New law bans cellphones in class

WESTFIELD, Ind. (WISH) — The superintendent of a Hamilton County school district that already bans cellphones in class said Thursday that parents still have ways to reach their children if needed.

Two years ago, Westfield Washington Schools began requiring its middle school students to keep their cellphones in their lockers for the duration of the school day. High schoolers had to keep theirs in their backpacks last year, except during lunch or between classes.

Superintendent Dr. Paul Kaiser says the cellphone policy so far has been a success. “We want them to be focused on curriculum and instruction, and not their social media account.”

Schools across Indiana will have to adopt policies similar to Westfield Washington’s soon. Earlier this month, Gov. Eric Holcomb signed legislation that requires all public schools, including charter schools, to adopt policies that prohibit students from using any kind of wireless communication device during instructional time. Such policies will need to include exceptions for emergencies, for individualized educational plans, or for classroom lessons that incorporate such devices into the coursework.

Kaiser says policies such as Westfield Washington’s won’t leave parents completely unable to communicate with their children. He said teachers still have their own cellphones as well as classroom phones in the event of emergencies, and parents who need to contact their children can contact the main office, which can send someone to find students right away. In addition, he says, his corporation’s restrictions don’t apply to after-school activities.

Indiana’s actions join a growing trend. Last year, Florida became the first state to pass such a ban, and similar legislation is pending in Oklahoma, Vermont and Kansas.

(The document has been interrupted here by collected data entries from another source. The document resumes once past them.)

DFT results

Compound & Space group & Functional & Result \\
\hline
La₁₂Fe₆Bi & Im3̄ & r2SCAN meta-GGA & density of states at the Fermi level with spin-orbit coupling 0.83 per eV per atom \\
YPt₅Al₂ & I4/mmm & r2SCAN meta-GGA & density of states at the Fermi level with spin-orbit coupling 0.20 per eV per atom; E_coh with spin-orbit coupling 5.72 eV per atom \\
Hf3ZrAu2 & P4mm & r2SCAN meta-GGA & density of states at the Fermi level with spin-orbit coupling 0.33 per eV per atom \\
Pt₇Ga₂Sn & I4/mmm & r2SCAN meta-GGA & density of states at the Fermi level with spin-orbit coupling 0.27 per eV per atom \\
TmPtSn & P-62m & r2SCAN meta-GGA & density of states at the Fermi level with spin-orbit coupling 0.29 per eV per atom \\
Rb₂MnSc₂Te₆ & C2/m & r²SCAN+rVV10 & density of states at the Fermi level with spin-orbit coupling 0.28 per eV per atom \\
HfZnGa & P6₃/mmc & r2SCAN meta-GGA & density of states at the Fermi level with spin-orbit coupling 0.32 per eV per atom \\
Ag₂CuUCl₈ & P2/m & r²SCAN+rVV10 & density of states at the Fermi level with spin-orbit coupling 0.29 per eV per atom \\
MgHfZr₂ & P4/mmm & r2SCAN meta-GGA & density of states at the Fermi level with spin-orbit coupling 0.94 per eV per atom; E_coh with spin-orbit coupling 4.73 eV per atom \\
Ba₂Au₄Zn₃Sn & P4̄m2 & r2SCAN meta-GGA & density of states at the Fermi level with spin-orbit coupling 0.37 per eV per atom \\
Y₄US₇ & Cm & r2SCAN meta-GGA & density of states at the Fermi level with spin-orbit coupling 0.10 per eV per atom \\
Rh5PdSn3 & P63/mcm & r2SCAN meta-GGA & density of states at the Fermi level with spin-orbit coupling 0.86 per eV per atom \\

Student cellphone use is also prohibited in all public schools in Australia. Researchers there reviewed what few studies exist of cellphone bans and found the evidence to support such bans to be weak and inconclusive. They said some studies found improved academic performance or mental health outcomes, but others found no changes or even negative impacts.

Kaiser says parents should plan ahead for the ban and talk with their children about other ways to communicate. For example, he says, his schools issue computers to every student, and students can still email back and forth with their families if needed.

The law takes effect July 1, meaning schools will have to have their policies in place in time for the 2024-2025 school year.